He knew that if the economy is bad and we’re funding wars that nobody likes, you can just say vague stuff about making the economy better and ending the wars and people will dig it, especially if your opponent is, for reasons even you do not understand, acting like people actually love the economy and also the wars, and if someone has ceded the moral high ground that you might as well run with it.
He knew that Morgan Wallen is more popular than Charli xcx and Chappell Roan put together, he knew that he should go on whichever podcasts his tall son told him to go on, and he knew that joy doesn’t mean shit if it’s mandatory.
He knew that if, after ceding the moral high ground, your opponent starts trotting out a Republican campaign surrogate who’s hated among her own party and known by most people because of her dad who they associate with (A) the Iraq War and (B) shooting a guy in the face, that your opponent has also ceded the fun ground so you might as well get Hulk Hogan and Dana White out there to act ridiculous.
He knew that people don’t like being told what to do and that every expert saying voting for him was a bad idea was only going to make people vote for him more.
More than anything, he knew that what some people call bullshit is just what others recognize as good marketing.

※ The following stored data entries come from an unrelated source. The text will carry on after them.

Calculated properties

Crystal	Symmetry	Functional	Result
Rb4CeO4 (rubidium cerium oxide)	#2	r²SCAN shifted to the HSE06 gap	refractive index (589 nm, 50° from c) 1.76; principal refractive index at 589 nm (19° from a) 1.77; refractive index (589 nm, 40° from c) 1.79
silver ferricyanide	#162	r²SCAN + SOC	MCA constant 0.0090 MJ/m³; E_MAE 0.016 meV per magnetic atom
Mn2RuSi (manganese ruthenium silicide)	#216	r2SCAN	rigidity modulus 58.2 GPa; Young's modulus 155 GPa; Poisson's ratio (μ) 0.33; density 7.81 g cm⁻³; bulk modulus B 150 GPa; universal anisotropic index 6.2
GaSSe	#1	r²SCAN+rVV10	mean Bader effective charge Q_B of Ga 1.20 e; mean Bader effective charge Q_B of Se -0.32 e; mean Bader effective charge Q_B of S -0.87 e
tungsten diselenide	#187	r²SCAN + SOC	valence-band spin-splitting energy 0.00 meV; conduction band spin-splitting energy 38 meV
intermetallic Ni3Zn4	#176	r2SCAN	average atomic basin volume of nickel from Bader analysis 12.1 Å^3; average atomic basin volume of zinc from Bader analysis 11.8 Å^3
Ho6MnTe2 (holmium manganese telluride)	#189	r²SCAN+rVV10	magnitude of the Ho spin magnetic moment with spin-orbit coupling, excluding 4f moments 0.18 μB; magnitude of the Mn spin magnetic moment with spin-orbit coupling, excluding 4f moments 3.39 μB; net spin magnetic moment with spin-orbit coupling, excluding 4f moments 0.73 μB per formula unit
YbNiO3	P21/c	r²SCAN+U	local magnetic moment on Yb 0.93 μB
K2NaGdF6	Fm-3m	r2SCAN	enthalpy of formation -3.49 eV per atom
AuO6P2	#15	r²SCAN shifted to the HSE06 gap	long-wavelength limit of the optical refractive index n_∞ 1.70; ion-clamped dielectric constant 2.90; 589 nm refractive index 1.74; Δn (long-wavelength limit) 0.158; double refraction for 589 nm light 0.203; energy at which direct absorption first reaches 1 per micrometre 2.73 eV
SrCuRuO6 (strontium copper ruthenium oxide)	#5	r2SCAN	cell volume per atom 13.3 Å³ per atom
B3Be3F4LiO9Sr3	#160	r2SCAN	bulk-to-shear modulus ratio 2.17; longitudinal sound velocity 5.82 km s⁻¹; shear sound velocity 3.11 km s⁻¹; average elastic wave velocity v_m 3.48 km s⁻¹; Debye temp. 460 K; κ_L,min 1.3 W/(m K)
AsMgPSi	#24	r2SCAN	r2SCAN band gap without spin-orbit coupling 1.56 eV
Ir4Ag2B3 (iridium silver boride)	#38	r2SCAN	reflectance at 450 nm 45 %; reflectance at 550 nm 43 %; reflectance at 633 nm 47 %; reflectance at 650 nm 47 %
ordered ScIn1.5Al0.5	#65	r2SCAN	3p orbital population per Al atom (occupied states) 2.0; occupied Al 3p band center relative to the Fermi level -3.29 eV
Cs2K3OsO6	C2/m	r2SCAN	Néel transition temperature 27 K; mean-field critical temperature 38 K; Curie–Weiss θ 2.3 K; magnon energy bandwidth 30 meV; largest spin-wave velocity 11 km s⁻¹; slowest spin-wave velocity v_sw 3.9 km s⁻¹
intermetallic Ti3Ta3Sn2	#155	r2SCAN	saturation magnetization 0.16 T; degree of spin polarisation at the Fermi energy 13 %
Bi2MnF8 (bismuth manganese fluoride)	#12	r²SCAN+U	elastic tensor component C11 134 GPa; elastic tensor component C12 98.5 GPa; elastic tensor component C13 64.3 GPa; elastic tensor component C22 178 GPa; elastic tensor component C23 118 GPa; elastic tensor component C33 138 GPa
SrAl2Ge2 (strontium aluminum germanide)	#164	r2SCAN	400–700 nm absorption cross section per volume of a sphere in water in the small-particle limit 5.4 μm²/μm³; 700–1350 nm absorption cross section per volume of a sphere in water in the small-particle limit 0.85 μm²/μm³
Na3Mg2TcO6	C2/m	r2SCAN	conduction-band effective mass 6.60 m₀
Pd3AuAs8	R-3	r2SCAN	plasma frequency 3.25 eV; root-mean-square Fermi velocity 4.75 ×10⁵ m/s; interconnect figure of merit ρλ 24.4 ×10⁻¹⁶ Ω m²; minimum unscreened plasma frequency 3.16 eV; ħω_p (max) 3.44 eV; product of resistivity and electron mean free path along the most favourable axis 21.7 ×10⁻¹⁶ Ω m²
intermetallic Zr2TiGa2	#71	r2SCAN	magnetic moment 0.00 μ_B/atom
LaY2Ni	P4/mmm	r2SCAN	shortest Y–Ni bond length 2.92 angstrom; shortest La–La distance 3.45 angstrom
intermetallic Ni5InGa2	#139	r2SCAN	resistivity–mean free path product along the worst axis 11.1 ×10⁻¹⁶ Ω m²
ordered KIn0.5Ga1.5I3	#12	r²SCAN+rVV10	electric field gradient V_zz at K -0.38 ×10²¹ V/m²; (V_xx − V_yy)/V_zz at the K site 0.11; size of the K NMR quadrupolar coupling C_Q 0.547 MHz; highest NQR transition frequency for K 0.274 MHz; electric field gradient V_zz at In -0.72 ×10²¹ V/m²; (V_xx − V_yy)/V_zz at the In site 0.16
Zr12Zn3In	P4/mmm	r2SCAN	resistivity–mean free path product along the worst axis 17.0 ×10⁻¹⁶ Ω m²
intermetallic Y4CuAg2Zn	#166	r2SCAN	3d orbital population per Zn atom (occupied states) 9.9; occupied Zn 3d band center relative to the Fermi level -7.20 eV
Ba2SrBiO6 (barium strontium bismuth oxide)	#14	r2SCAN	magnetic moment 0.10 μ_B/atom
TlCuMn2Cl6 (thallium copper manganese chloride)	#15	r²SCAN+U+rVV10	6s orbital population per Tl atom (occupied states) 2.0; VBM-referenced center of mass of the occupied Tl 6s partial DOS -4.28 eV; 6p orbital population per Tl atom (occupied states) 0.8; 3d orbital population per Cu atom (occupied states) 9.8; VBM-referenced center of mass of the occupied Cu 3d partial DOS -0.44 eV; 3d orbital population per Mn atom (occupied states) 5.2
intermetallic UFe6Ga6	#71	r2SCAN	U 6d contribution to N(E_F) in states per eV per U atom 0.46; U 5f contribution to N(E_F) in states per eV per U atom 1.41; Fe 3d contribution to N(E_F) in states per eV per Fe atom 0.66; Ga 4s contribution to N(E_F) in states per eV per Ga atom 0.032; Ga 4p contribution to N(E_F) in states per eV per Ga atom 0.29
VNi2Pd6	C2/m	r2SCAN	V 3d contribution to N(E_F) in states per eV per V atom 1.24; Ni 3d contribution to N(E_F) in states per eV per Ni atom 1.39; Pd 4d contribution to N(E_F) in states per eV per Pd atom 0.60
CaY2F8 (calcium yttrium fluoride)	#123	r²SCAN shifted to the HSE06 gap	long-wavelength limit of the optical refractive index n_∞ 1.47; ion-clamped dielectric constant 2.17; 589 nm refractive index 1.48; Δn (long-wavelength limit) 0.008; double refraction for 589 nm light 0.008; Abbe's number 100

A Song Recommendation So Good It’s Worth a Dollar
Skrilla - “Chiraq”
The new Skrilla record, Zombie Love Kensington Paradise, is basically everything I could have hoped for from him. He’s the best. My basic pitch if you’ve never heard him before is that he’s a new rapper from Philly whose music sort of bridges the gap between old Gucci/Wayne/Thug vibes and the new out-there rappers who kind of get lumped into the overly large category of “underground.” But mainly this is just a really good vibe for transitioning from autumn into the abyss.